The core problem: pick one access method, and you've already lost
My first instinct was to build against the Meta Graph API and stop there — it's official, structured, and well-documented. But the Graph API has real limits: certain queries need access tiers you don't always have, and once you hit those walls, there's no fallback. So instead of committing to one approach, I built the extraction layer around a Strategy Pattern, with two interchangeable backends: the Graph API for high-volume structured access, and a Playwright-based browser path for everything the API won't give you. The caller doesn't need to know which one is running underneath — it just asks for ads, and the tool picks the right strategy.
Why I scrape JSON, not HTML
The browser-based path was the harder design decision. Most scrapers I'd seen parse rendered HTML, which means every time Meta tweaks a class name or restructures a component, the scraper breaks. Instead, I had the browser engine intercept the raw XHR traffic — the JSON responses the frontend itself depends on to render the page. Meta's design team can change the layout as often as they want; the underlying data contract the frontend consumes is far more stable, because breaking it would break their own product. That one decision made the scraper meaningfully more durable against UI changes than a typical HTML-parsing approach.
Treating "scraped data" as untrusted input
Whether the data comes from the Graph API or the browser path, it arrives messy: inconsistent currency formatting, locale quirks, occasional malformed records. I didn't want any of that reaching the user silently, so I put a validation layer in front of everything using Pydantic v2 models. Every record gets normalized and checked at the boundary — if something doesn't conform, it's filtered out rather than passed through to quietly corrupt someone's downstream analysis. It's a small architectural choice, but it's the difference between a tool people can trust and one they have to double-check by hand.

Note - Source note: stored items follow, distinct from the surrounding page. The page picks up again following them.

Computed values

Task: estimate the r²SCAN result for In2Al4N3Sb3 (P3m1, trigonal).
Answer: near-Fermi-level density of states (DOS, window half-width ≈ 0.4 eV) 0.323 states/eV per atom

Task: estimate the PET-OMat-S (machine-learned potential) result for Ni6PtPd (Fm-3m, cubic).
Answer: lowest zone-center optical phonon frequency (negative if imaginary) 89.62 cm^-1

Q: What does rev-vdW-DF2 give for V5CrRu4 (P4/mmm)?
A: The near-Fermi-level density of states (DOS, window half-width ≈ 0.2 eV) is 1.234 states/eV per atom.

Q: What does PBEsol give for Ca2AsH (P4/nmm, tetragonal) (at the lattice parameters of Ca2SbH)?
A: The GH is 22.13 GPa, the Hill-averaged Young's modulus is 52.72 GPa, the elastic modulus C11 is 49.27 GPa, the elastic modulus C12 is 26.53 GPa and the elastic modulus C13 is 8.45 GPa.

Q: What does LDA (VWN) give for SnReS2Se2 (P-3m1, trigonal)?
A: The net magnetic moment μ is 0.1 μB per atom.

Task: estimate the PET-MAD-S 1.6 (machine-learned potential) result for GaAl3P2Sb2 (Amm2, orthorhombic).
Answer: GH 35.73 GPa, Hill-averaged Young's modulus 90.10 GPa, νH 0.261, empirically estimated Vickers hardness 5.396 GPa, polycrystalline P-wave velocity 5.357 km s⁻¹ and polycrystalline shear wave velocity 3.047 km s⁻¹

Q: What does PBEsol give for B7N4P3 (I-4m2, tetragonal) (+2% uniaxial deformation along [100])?
A: The effective mass of electrons is 0.32 mₑ.

Q: What does PBEsol give for Re5Ni (P4/mmm, tetragonal)?
A: The near-Fermi-level density of states (DOS, window half-width ≈ 0.2 eV) is 1.007 states/eV per atom.

Q: What does SevenNet-0 (machine-learned potential) give for Ti3Si4C7 (R3m, rhombohedral)?
A: The formation energy from the elements is -0.2 eV/atom.

Task: estimate the r2SCAN+rVV10 result for MgBi2Te4 (R-3m).
Answer: volume 33 Å³/atom

Q: What does LAK give for Cs2PdTe2 (Immm, orthorhombic)?
A: The hole effective mass (harmonic mean over directions) is 0.760 mₑ.

Q: What does BEEF-vdW give for CrTi2Te4 (C2/m, monoclinic) (UUD spin structure)?
A: The near-Fermi-level density of states (DOS, window half-width ≈ 0.4 eV) is 0.822 states/eV per atom, the spin polarization ratio near the Fermi energy is 6.07 % and the maximum atom-resolved spin moment is 3.520 μ_B.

Memory matters more than you think at scale
A search across multiple countries and keywords can return a lot of records, and an early version of this tool held everything in memory before writing it out — which works fine until it doesn't. I rebuilt the persistence layer as a streaming exporter for both CSV and JSON, writing each record as it arrives instead of batching everything first. Memory usage stays flat regardless of how many ads come back, which matters a lot more once a search returns thousands of results instead of a handful.

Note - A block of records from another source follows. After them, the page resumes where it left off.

Within PET-MAD-S 1.6 (machine-learned potential), TiVGe₂ (Imm2, No. 44) (remark: doubtful: it relaxed to a cell whose proportions differ from the given one's by over 8%) is found to have an enthalpy of formation of -0.27 eV atom⁻¹.
Within rigid-ion Morse (force field), the (001) face of rutile SnO₂ (film thickness 9.7 Å) is found to have a surface formation energy of 2.50 J m-2.
A (10-10) film of Ru (≈12 Å thick, Ru → Fe substitution at the outermost Ru sites) was studied in DFT-PBEsol, where its density of electronic states g(E) within roughly 0.2 eV on either side of the Fermi level equals 1.119 states/eV per atom, its spin polarisation near the Fermi level equals -14.52 % and its highest spin magnetic moment among all atomic sites equals 2.500 Bohr magnetons.
Within DFT (LDA), CoRu₃Si₈ (Pm-3m, No. 221) is found to have a mass density of 5.812 g/cm³, a mean NN distance of 2.308 Å, an a-axis length of 5.514 Å, a mean nearest-neighbour (NN) distance of cobalt for a coordination number of 8 of 2.267 Å and a mean nearest-neighbour (NN) distance of ruthenium for a coordination number of 8 of 2.430 Å.
Within hybrid DFT (HSE06), a substitutional antimony impurity in a sheet of P (doped with 3.12% antimony, biaxially strained in-plane by +0.8%) (remark: doubtful) is found to have an EA of 3.73 eV.
Within DFT (LDA), WMo₃Te₇S (Pm, No. 6) is found to have a mean atomic volume of 23.8 Å3/atom.
Within DFT (LDA), Si₃GeN₄O₂ (P1, No. 1) is found to have a mass density of 3.350 g/cm³, a mean NN distance of 1.671 Å, an a-axis length of 4.892 Å, a lattice constant b of 5.261 Å, a c of 5.273 Å and a mean nearest-neighbour (NN) distance of silicon for a coordination number of 4 of 1.695 Å.
A sheet of Ta₃Te₅S was studied in DFT-PBEsol (remark: doubtful), where its work function equals 4.56 eV.
The (10-10) face of hcp Hf (P6₃/mmc, No. 194) (film thickness 10.9 Å) was studied in DFT-PBE (remark: doubtful: it includes the strain energy of another functional's geometry), where its surface formation energy equals 1.88 J m-2.
Experimentally, Ag (phase not stated) has a mean surface energy of 1.12 J/m² (at melting point). Within CHGNet 0.3.0 (machine-learned potential), the (11-20) face of Ag (R-3m, No. 166) (film thickness 7.1 Å) is found to have a surface formation energy of 0.62 J m-2.
Experimentally, C (P63/mmc) has a band gap of 0.0 eV (graphite, 0 K). Within HSEsol, graphite (C) (P6₃/mmc, No. 194) is found to have a theoretical band-gap energy of 0.00 eV.
The (10-10) face of LiAuSn₂ (P-3m1, No. 164) (film thickness 3.8 Å) was studied in rev-vdW-DF2 (remark: doubtful: it includes the strain energy of another functional's geometry), where its surface formation energy equals 0.68 J m-2.
Within DFT-PBEsol, an arsenic atom occupying a germanium lattice site (next to 2 Ge and 2 Sn) in SnGe₅ (Imm2, No. 44) (+1.6% biaxial strain in the (100) plane (cubic {110}), 4% As substitution) is found to have an a-axis length of 4.098 Å, a lattice constant b of 12.55 Å, a c of 5.927 Å, an average bond length at the dopant site (4 nearest neighbors) of 2.603 Å and a change in average atomic volume of 0.383 %.
In experiments on TiSe (Pnma), the volume is 17.56 Å³/atom (diffraction). TiSe (Pnma, No. 62) was studied in DFT-PBEsol, where its mean atomic volume equals 16.8 Å3/atom.
The (010) surface of PdNiSi2 (P21/m) (3.4 Å film) was studied in DFT-PBE, where its work function equals 4.59 eV.
Within vdW-DF-C09, a sheet of PdTa₂S₂Se₄ (C2/m, No. 12) (1L nanosheet) is found to have a density of electronic states g(E) within roughly 0.2 eV on either side of the Fermi level of 0.155 states/eV per atom.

Rate limits aren't an edge case, they're the default
Anyone who's worked with Meta's APIs knows HTTP 429s aren't rare — they're expected behavior once you're making any real volume of requests. A scraper that crashes on the first rate limit isn't really a scraper, it's a demo. I integrated tenacity for exponential backoff retries on both the API and browser paths, so transient errors and rate-limiting get absorbed instead of taking the whole run down.
The CLI is part of the product, not an afterthought
It's easy to treat the command line as a throwaway wrapper around the "real" logic. But I didn't want to run a tool that gave me no feedback during a multi-minute scrape, so I built the CLI with click and rich — progress spinners, formatted logs, and a search summary at the end. None of that changes what the tool does under the hood, but it changes whether you actually want to run it.
What I'd do differently
If I rebuilt this today, I'd push validation even earlier — catching malformed records right at the point of interception rather than after they've already been parsed into intermediate objects. I'd also want a caching layer so repeated searches for the same keyword/country pair don't re-hit Meta unnecessarily. Scraping tools age fast; the parts that survive UI redesigns and API changes are usually the parts you over-invested in early — validation, retries, and a clean separation between "how we get the data" and "what we do with it."

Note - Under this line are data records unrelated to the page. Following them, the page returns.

Computed values

Task: estimate the r2SCAN+SOC result for Cu2GeS3 (Imm2) (remark: doubtful: it includes the strain energy of another functional's geometry).
Answer: enthalpy of formation -0.4 eV per atom
Experimentally, Cu2GeS3 (Cc) has a formation enthalpy of -213.7 kJ/mol, or -0.3691 eV/atom (298 K, EMF).

Q: What does rev-vdW-DF2 give for Ag2Au2As3PO8 (Pm)?
A: The enthalpy of formation is -0.8 eV per atom.

Task: estimate the DFT-PBEsol result for WMo2CrC4 (Imm2).
Answer: enthalpy of formation -0.2 eV per atom

Q: What does MACE-MPA-0 (machine-learned potential) give for SnSiO4 (Cmmm)?
A: The enthalpy of formation is -2.2 eV per atom.

Q: What does PET-MAD-S 1.6 (machine-learned potential) give for ScIn3Ga2Al4N10 (C2)?
A: The enthalpy of formation is -1.0 eV per atom.

Task: estimate the DFT-PBEsol result for Co3Ga2 (P4/mmm).
Answer: enthalpy of formation -0.2 eV per atom

Q: What does DFT-r2SCAN give for YScO3 (R-3)?
A: The enthalpy of formation is -3.8 eV per atom.

Q: What does PET-OMAD-S (machine-learned potential) give for YScTa2Ir4Sb3P (Pm)?
A: The enthalpy of formation is -0.7 eV per atom.

Task: estimate the DFT-HSE06 result for CsNa5Bi2 (P3m1).
Answer: enthalpy of formation -0.4 eV per atom

Q: What does MS0 give for MgPdF4 (Cmmm) (remark: doubtful: it includes the strain energy of another functional's geometry)?
A: The enthalpy of formation is -2.3 eV per atom.

Q: What does DFT-PBEsol give for Ba4Ru4AsP3F4 (I4mm)?
A: The enthalpy of formation is -2.0 eV per atom.

Task: estimate the DFT-PBEsol result for Ba3SrLa4N4Se4 (P1).
Answer: enthalpy of formation -1.6 eV per atom

Q: What does PET-OMat-S (machine-learned potential) give for Hf3P (I-4)?
A: The enthalpy of formation is -0.8 eV per atom.

Task: estimate the DFT-r2SCAN result for Al5As2P2Sb (Imm2).
Answer: enthalpy of formation -0.6 eV per atom

Task: estimate the r2SCAN-L result for Ru4CoNi3Al8 (I4/mmm) (remark: doubtful: it includes the strain energy of another functional's geometry).
Answer: enthalpy of formation -0.7 eV per atom

Task: estimate the revTPSS result for Cs2SrSn2Se4 (C2/m) (remark: doubtful: it includes the strain energy of another functional's geometry).
Answer: enthalpy of formation -1.2 eV per atom

Q: What does r2SCAN+D3(BJ)-ATM give for Ca3Mg3In2Ga (P-62m)?
A: The enthalpy of formation is -0.4 eV per atom.

Task: estimate the rev-vdW-DF2 result for Zr3NbS8 (R-3m).
Answer: enthalpy of formation -1.6 eV per atom

Task: estimate the HSE06+D3(BJ) result for a sheet of Ag2RhCl6 (R-3) (1 layer) (remark: doubtful: it includes the strain energy of another functional's geometry).
Answer: enthalpy of formation -0.5 eV per atom

Task: estimate the DFT (LDA) result for Mg2GeSiO6 (Cc) (remark: doubtful: it includes the strain energy of another functional's geometry).
Answer: enthalpy of formation -2.8 eV per atom

Q: What does DFT-HSE06 give for Hf2NbWC4 (C2/m) (remark: doubtful: it includes the strain energy of another functional's geometry)?
A: The enthalpy of formation is -0.7 eV per atom.

Task: estimate the DFT-r2SCAN result for TiZnGa (P6_3/mmc).
Answer: enthalpy of formation -0.4 eV per atom

Task: estimate the SevenNet-0+D3(BJ) (machine-learned potential) result for Sc2Se3 (R-3m).
Answer: enthalpy of formation -1.7 eV per atom

Task: estimate the DFT-PBEsol result for MgLaSi2 (I4_1/amd).
Answer: enthalpy of formation -0.6 eV per atom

That's roughly the shape of it: two interchangeable extraction strategies, a validation boundary that doesn't trust anything coming in, streaming I/O so memory never becomes the bottleneck, and resilience built in from the start rather than bolted on after the first crash. If you're building anything that talks to a platform you don't control, that combination — multiple access paths, strict validation, and assuming failure is normal — will save you more time than any single clever trick.